Spring Signs at Mount Talbert

Earlier today I hiked around Mount Talbert Nature Preserve. We've had only a couple of warmer days in the 50's (10-12 C). Many herbacious 'winter' annuals and perennials already know its spring. Candyflower seedlings are very common there between the big sword ferns. Bittercress, one of our few native weeds, is showing new green. Tiny seedling of other types are showing wherever they may. But the champion for earliness is the snow queen, which was the only plant actually in bloom.

Actually I should say the only plant in bloom was a snow queen - I saw only one. The rest at most showed a new leaf or two. I've seem them blooming elsewhere blooming early in January, as there always seems to be one blooming well ahead of the others. The main flush of blooms comes in mid-March. Like spring bulbs this has a quick heavy flush of bloom early, with nothing most of the year. Unlike the bulbs, this is evergreen, with the deep green leaves often tinged purple over the winter.
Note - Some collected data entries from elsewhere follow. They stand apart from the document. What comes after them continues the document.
| compound | space group | case | method | remark | result |
|---|---|---|---|---|---|
| clean Si-Co-Si trilayer-terminated CoSi2(111) | - | C atom (in C3H5O; bonded to O and C, and to Co of the surface) of reacted EtCOOH (split into C3H5O (on Co and Si) and OH (on Si)), surface coverage 0.91 nm⁻² | RPBE ΔSCF on r2SCAN+rVV10 geometries | not checked against measurements; other products may be lower | shift in carbon 1s binding energy from that of C bonded to 2 O and C in propionic acid vapor, once the pre-adsorption surface work function is added -4.63 eV |
| otherwise clean Si(001)-(2×1) surface | - | reaction SiHCl2* → SiCl2* + H* (decomposition of an adsorbed fragment; the group's H moves to a surface Si atom that is three or more bonds from its site, and its Si atom bonds to a surface Si atom that is two bonds from its site) at the two atoms of one dimer (Si-SiHCl2 and Si-H), 2.36 nm² surface cell | RPBE//r2SCAN+rVV10 | r2SCAN+rVV10 missed its lab check on barriers; a lower path may exist | activation barrier from the start of the path 1.48 eV; activation energy for the back reaction 2.34 eV; overall energy barrier (largest rise from any state to a later one) 1.62 eV |
| amorphous mixed oxide of indium, gallium and zinc in the atomic proportions 1:3:2 | - | Ga atom (bonded to 4 O; 3.62 Å from the defect) at interstitial H (charge +1; as a hydroxyl; nearest metals Ga at 2.3 Å, Zn at 2.7 Å, In at 2.7 Å, Ga at 2.9 Å and In at 2.9 Å) | r²SCAN | such values missed their lab check; a learned potential made the glass; the sign means little, as η is near 1 | ⁷¹Ga quadrupolar coupling constant C_Q 14.4 MHz; asymmetry parameter of the nuclear quadrupole interaction 0.91 |
| clean Ru(0001) surface | - | surface Ru atom (bonded to 9 Ru, and to Cl of the adsorbate; level with the adsorbate-free surface's top heavy atom; one of 7 alike) beside reacted Si2Cl6 (split into ClSi (on Ru), 3 × Cl (on Ru) and Cl2Si (on Ru)), surface coverage 0.99 nm⁻² | r2SCAN ΔSCF on r2SCAN+rVV10 geometries | its lab check passed, but had no case like this; other products may be lower | Ru 3d5/2 BE (vs. EF, one-point calibration to experiment) 279.70 eV; ruthenium 3d5/2 core-electron binding energy shift (ΔCEBE) from the same level in the substrate -0.29 eV; Ru 3d5/2 initial-state shift vs. the substrate line -0.24 eV; final-state contribution to the Ru 3d5/2 core-level shift relative to the substrate peak -0.05 eV |
| Si2N2O | Cmc2_1, no. 36 | Fe_Si defect, charge -1, spin 5/2, about C1 symmetry, nucleus: Si with 1 O at 1.58 Å and 3 N at 1.73 to 1.74 Å, 3.18 Å from the atom with the most spin | PBEsol on HSE06 geometries | the isotropic part lacks core polarization | isotropic ²⁹Si hyperfine parameter A_iso -6.84 MHz; ²⁹Si dipolar hyperfine coupling T (A∥ = a_iso + 2T) -0.79 MHz |
| SrCdGe | Pnma, no. 62 | r2SCAN cell and atomic positions, with c > a > b | HSE | its Fermi surface is small, so slight doping could change this greatly | areal ballistic conductance for transport normal to the (001) plane 0.0363 ×10¹⁵ S/m²; areal ballistic conductance for transport normal to the (100) plane 0.0250 ×10¹⁵ S/m²; areal ballistic conductance for transport normal to the (010) plane 0.0316 ×10¹⁵ S/m²; areal ballistic conductance for transport normal to the (110) plane 0.0302 ×10¹⁵ S/m²; areal ballistic conductance for transport normal to the (101) plane 0.0322 ×10¹⁵ S/m²; areal ballistic conductance for transport normal to the (011) plane 0.0330 ×10¹⁵ S/m² |
| an adlayer of SiH on Rh(211) | - | 1.07 nm² cell | optB88-vdW//rev-vdW-DF2 | lies above a mixture of thinner and denser layers in rev-vdW-DF2 | mean reaction energy per adsorbate for forming the adlayer from SiH4(g) and H2(g), at 13.1 nm⁻² -1.43 eV |
| cubic Y2O3 | Ia-3 | Sb on Y's site, charge +2, on the Y site with 6 O at 2.28 Å | r²SCAN | such values missed their lab check, which had only other elements | initial-state contribution to the Y 3d XPS binding-energy shift from the pristine crystal, averaged over 6 atoms 3.5 Å from the defect centre 0.72 eV; initial-state contribution to the Y 3d XPS binding-energy shift from the pristine crystal, averaged over 3 atoms 4.0 Å from the defect centre 0.56 eV |
| a bilayer of GaSe-type Ga2SSe (Se-Ga-Ga-S from the bottom) on H-MoTe2 in AbA BccB stacking | - | sites lettered from the bottom, anions in capitals, strained to a common lattice | r2SCAN+rVV10 | not checked against measurements | VB edge position at K relative to E_vac on the upper side -5.356 eV; contribution of layer 1 from the bottom to the valence band maximum 100 %; contribution of layer 2 from the bottom to the valence band maximum 0.00 %; E_CBM(K) − E_vac (top side) -4.312 eV; layer 1 contribution to the CBM (layers counted from the bottom) 100 %; layer 2 contribution to the CBM (layers counted from the bottom) 0.00 % |
| β-Si3N4(0001), surface coverage 6.0 NH2 nm⁻² and 6.0 NH nm⁻² | - | reaction N-H* + GaMe3 → N-GaMe2* + CH4 (first ligand exchange), 1.50 nm² surface cell | r2SCAN+rVV10 | - | Bader charge on the reacting N atom in the transition state -1.73 e; Bader charge on the reacting H atom in the transition state 0.37 e; Bader charge on the reacting Ga atom in the transition state 1.44 e; Bader charge on the reacting C atom in the transition state -0.43 e |
| InGaZnO4 | P2/m, no. 10 | (Mg_Zn + Zn_Ga) complex, Ga and Zn ordered in rows, charge 0, spin 1/2, about C1 symmetry, nucleus: Mg with 5 O at 1.96 to 2.10 Å, part of the defect, 2.04 Å from the atom with the most spin | DD-PBE0 on HSE06 geometries | the isotropic part lacks core polarization | A_iso(²⁵Mg) 2.76 MHz; axial component b of the ²⁵Mg hyperfine tensor (A∥ = A_iso + 2b) -0.26 MHz |
| GaN(0001)–Al2O3 interface structure | - | O atom (bonded to 3 Al at 1.76 to 1.87 Å; 1.9 Å from the defect's centre; 3.9 Å into the amorphous Al2O3 from the interface at the Ga face (0001) of GaN) at an O vacancy (charge 0; 2.7 Å into the amorphous Al2O3 from the interface at the Ga face (0001) of GaN) in a stack | PBEsol ΔSCF on HSE06 geometries | atoms' shifts narrowly missed their lab check; one small model of the interface; the glass has partly ordered | O 1s core-level shift relative to the same atom in the defect-free structure 0.88 eV; contribution of initial-state effects to the oxygen 1s XPS shift compared with the same atom without the defect 0.96 eV; final-state (screening) contribution to the O 1s binding energy shift relative to the same atom in the defect-free structure -0.08 eV |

Snow Queen near the Mather Road Parking on Mount Talbert

This plant likes dry rocky ground made humusy by fir needles. They also like more light than firs usually allow. So they are most common on the edge between oak and fir woodland. This ecotone or edge habitat is common at Mount Talbert. The blue blossoms are showy for their brief season in March, and they are gone - but still handsomely green.

The botanic name is Synthyris reniformis, and it is in the penstemon or snapdragon family. Now thru the end of March is the time to visit Mount Talbert to see this plant in flower.

About six weeks ago I watched three deer at dusk in the park. The doe and her two near-yearlings were not panicked by my presence, but sauntered between bites away at an angle from me. I had walked to perhaps 120 feet from them before noticing. I watched them for perhaps 5 minutes before proceeding on my intended path.

It would be interesting to know how many deer this acreage supports. There is over 200 acres (80+ hectares) of woodlands in the park area, not all preserved, and more on the very steep slopes across Mather Road. Only a few years back mixed farm and forest extended east to the Cascade Mountains, but now this area is isolated from other lands suitable for deer. How big an area is needed to support a viable population of blacktails? This might be a good area for a study on the subject. Experts tell us that in good lowland habitat a home range can be as small as 100 acres. The oak openings provide good grazing and the deer may be keeping the park more open by browsing the shrubbery. Deer don't like to eat sword fern so they actually encourage it, and indeed it covers much of the forest floor.